James Madison, the architect of the United States Constitution, understood these problems all too well. Madison is usually viewed as favoring constructing the nation on a large scale. What he urged, in fact, was that a nation of reasonable size had advantages over a very small one. But writing to Jefferson at a time when the population of the United States was a mere four million, Madison expressed concern that if the nation grew too big, elites at the center would divide and conquer a widely dispersed population, producing “tyranny.”

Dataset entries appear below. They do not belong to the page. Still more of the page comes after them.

Computed values

| Formula | Case | Theory | Remark | Result |
|---|---|---|---|---|
| As on S's site in free-standing monolayer 2H-WS2 | - | dielectric-dependent range-separated hybrid r²SCAN | - | equilibrium charge state at midgap -1 e; upper end of the range of stable charges 1 e; most negative stable charge state -1 e |
| *CH2C(O)CHCCHC + *O → *CHC(O)CHCCHC + *OH on Ru(0001) | - | r²SCAN+rVV10//rev-vdW-DF2 | not checked against measurements | reaction energy with each species adsorbed separately 1.00 eV |
| gas-phase ion-pair formation e⁻ + ZrCl3(NEt2) → ZrCl3⁻ + NEt2⁺ (rearranged) + e⁻ | - | PBE0-D3(BJ)//ωB97X-D3(BJ) | not checked against measurements; a ground state's spin is unsure | thermochemical reaction threshold ΔE(0 K) 7.66 eV |
| the gas-phase dissociative electron attachment e⁻ + SnH2Cl2 → SnH2Cl⁻ + Cl | - | CCSD(T)//ωB97X-D3(BJ) | not checked against measurements | thermochemical reaction threshold ΔE(0 K) 1.32 eV |
| gas-phase dissociation tBu⁺ → CMe2 + CH3⁺ | parent molecule: tert-butyl radical | ωB97M-V//ωB97X-D3(BJ) | not checked against measurements; a ground state's spin is unsure | energy change on dissociation at 0 K 7.07 eV |
| rearranged form of fluorinated rutile TiO2(110), with terminal F and bridging F, after replacing 5.2 O per nm² by 2 F each | cell area 1.15 nm² | r²SCAN+rVV10 | a rebuilt layer, which a real surface needn't reach; sensitive to the slab's thickness | vacuum-level shift ΔE_vac from the unmodified surface, with the slab-interior potential as reference 0.41 eV |
| reaction Cu(acac)2* → Cu(CH3C(O)CHC(CH2)O)(acac)* + H* on Al-terminated θ-CuAl2(001) precovered with 5.5 CH3 per nm² | 1.83 nm² cell, acac: acetylacetonate | harmonic transition-state theory on rev-vdW-DF2 | this method missed its lab check on clean surfaces' barriers; the surface itself rearranges; the layer rearranges into a higher form than its reference, and a lower one may exist; may be too fast, as any rise to the separated fragments isn't counted | log10 of the reactive sticking coefficient at 300 °C, neglecting site blocking by the layer 0.0 |
| amorphous In-Ga-Zn oxide (In:Ga:Zn = 1:2:1) | O atom (bonded to 2 In and 1 Zn; 2.61 Å from the defect) at interstitial H (charge +1; as a hydroxyl; nearest metals Zn at 2.5 Å, Zn at 2.5 Å, Zn at 2.5 Å, Ga at 3.2 Å and Ga at 3.2 Å) | DFT (r2SCAN) | such values missed their lab check; a learned potential made the glass | oxygen-17 quadrupolar coupling C_Q 5.70 MHz; asymmetry parameter η of the electric field gradient tensor 0.15 |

Few Americans realize just how huge this nation is. Germany could fit within the borders of Montana. France is smaller than Texas. Leaving aside three nations with large, unpopulated land masses (Russia, Canada and Australia), the United States is geographically larger than all the other advanced industrial countries taken together. Critically, the American population, now roughly 300 million, is projected to reach more than 400 million by the middle of this century. A high Census Bureau estimate suggests it could reach 1.2 billion by 2100.

If the scale of a country renders it unmanageable, there are two possible responses. One is a breakup of the nation; the other is a radical decentralization of power. More than half of the world’s 200 nations formed as breakaways after 1946. These days, many nations — including Brazil, Britain, Canada, China, France, Italy and Spain, just to name a few — are devolving power to regions in various ways.

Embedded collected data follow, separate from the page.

## Ge(10-11) slab (space group P6<sub>3</sub>/mmc), film thickness 9.3 Å
DFT (PBE) results
work function: 4.3 eV
lab value: Ge (diamond, Fd-3m): work function = 5 eV

## CoNiGeSi(1 0 0) slab (space group P2<sub>1</sub>), film thickness 9.0 Å
DFT (PBE) results
work function: 4.4 eV

## MgAl2 (space group P-3m1), (10-11) surface, 5.1 Å film
DFT (PBEsol) results
work function: 4.0 eV

## LaPd<sub>2</sub>Zn(10-10) slab (space group P6<sub>3</sub>/mmc), film thickness 7.6 Å
DFT (PBEsol) results
work function: 3.4 eV

## SrMgScCd (space group P4mm), (110) surface, 5.2 Å film
DFT-LDA results
work function: 3.4 eV

## TiTaGe2Si2 (space group C2), (100) surface, 8.6 Å film
DFT (PBEsol) results
work function: 4.4 eV

## TaAsP(1 0 0) slab (space group C2/m), film thickness 16.1 Å
DFT (PBE) results
work function: 4.7 eV

## PdAu (space group P4/nmm), (110) surface, 6.1 Å film
DFT (PBE) results
work function: 5.2 eV

## W<sub>3</sub>GeSi<sub>5</sub>(0 0 1) slab (space group C2), film thickness 19.9 Å
DFT (PBE) results
work function: 4.5 eV

## CrTaO<sub>4</sub>(0 1 0) slab (space group Cmmm), film thickness 9.8 Å
DFT (PBE) results
work function: 5.2 eV

## PdSe2 (space group Pa-3), (001) surface, 9.3 Å film
DFT (PBEsol) results
work function: 4.9 eV
lab value: PdSe2 (puckered pentagonal layered, Pbca): work function = 4.88 eV (film, 20 layers, Kelvin probe force microscopy)

## Mn<sub>3</sub>Sn, (0001) slab, ~8 Å thick
DFT (PBEsol) results
work function: 4.5 eV

## CoPt, (11-20) slab, film thickness ~8 Å, {110}-oriented with respect to the parent cubic axes, Ir in place of the outermost Co
optB88-vdW results
work function: 5.0 eV

## TiS<sub>2</sub>, aluminum-for-titanium substitution (Al<sub>Ti</sub>) in a sheet, with 25% aluminum
DFT-LDA results
work function: 6.6 eV

## Hf<sub>2</sub>Au(0 0 1) slab (space group I4/mmm), film thickness 17.3 Å
r2SCAN meta-GGA results
work function: 4.1 eV

## MnFePdNi(1 1 0) slab (space group P4mm), film thickness 5.7 Å
r2SCAN meta-GGA results
work function: 4.4 eV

Decades before President Bush decided to teach Iraq a lesson, George F. Kennan worried that what he called our “monster country” would, through the “hubris of inordinate size,” inevitably become a menace, intervening all too often in other nations’ affairs: “There is a real question as to whether `bigness’ in a body politic is not an evil in itself, quite aside from the policies pursued in its name.”

Kennan proposed that devolution, “while retaining certain of the rudiments of a federal government,” might yield a “dozen constituent republics, absorbing not only the powers of the existing states but a considerable part of those of the present federal establishment.”

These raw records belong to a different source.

CeSbTe in P4/nmm, (100) surface, 8.6 Å film
functional: SevenNet-0 (machine-learned potential)
surface energy σ: 0.58 J/m²

Ag5CaLa4 in No. 123, (110) surface plane, t_film = 10.5 Å
functional: PET-MAD-S 1.6 (machine-learned potential)
surface energy σ: 0.74 J/m²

Regional devolution would most likely be initiated by a very large state with a distinct sense of itself and aspirations greater than Washington can handle. The obvious candidate is California, a state that has the eighth-largest economy in the world.

If such a state decided to get serious about determining its own fate, other states would have little choice but to act, too. One response might be for an area like New England, which already has many regional interstate arrangements, to follow California’s initiative — as it already has on some environmental measures. And if one or two large regions began to take action, other state groupings in the Northwest, Southwest and elsewhere would be likely to follow.

A new wave of regional devolution could also build on the more than 200 compacts that now allow groups of states to cooperate on environmental, economic, transportation and other problems. Most likely, regional empowerment would be popular: when the Appalachian Regional Commission was established in 1965, senators from across the country rushed to demand commissions to help the economies and constituencies of their regions, too.

Governor Schwarzenegger may not have thought through the implications of continuing to assert forcefully his “nation-state” ambitions. But he appears to have an expansive sense of the possibilities: this is the governor, after all, who brought Prime Minister Tony Blair of Britain to the Port of Long Beach last year to sign an accord between California and Britain on global warming. And he may be closer to the mark than he knows with his dream that “California, the nation-state, the harmonious state, the prosperous state, the cutting-edge state, becomes a model, not just for the 21st-century American society, but for the larger world.”

Gar Alperovitz, a professor of political economy at the University of Maryland, College Park, is the author of “America Beyond Capitalism."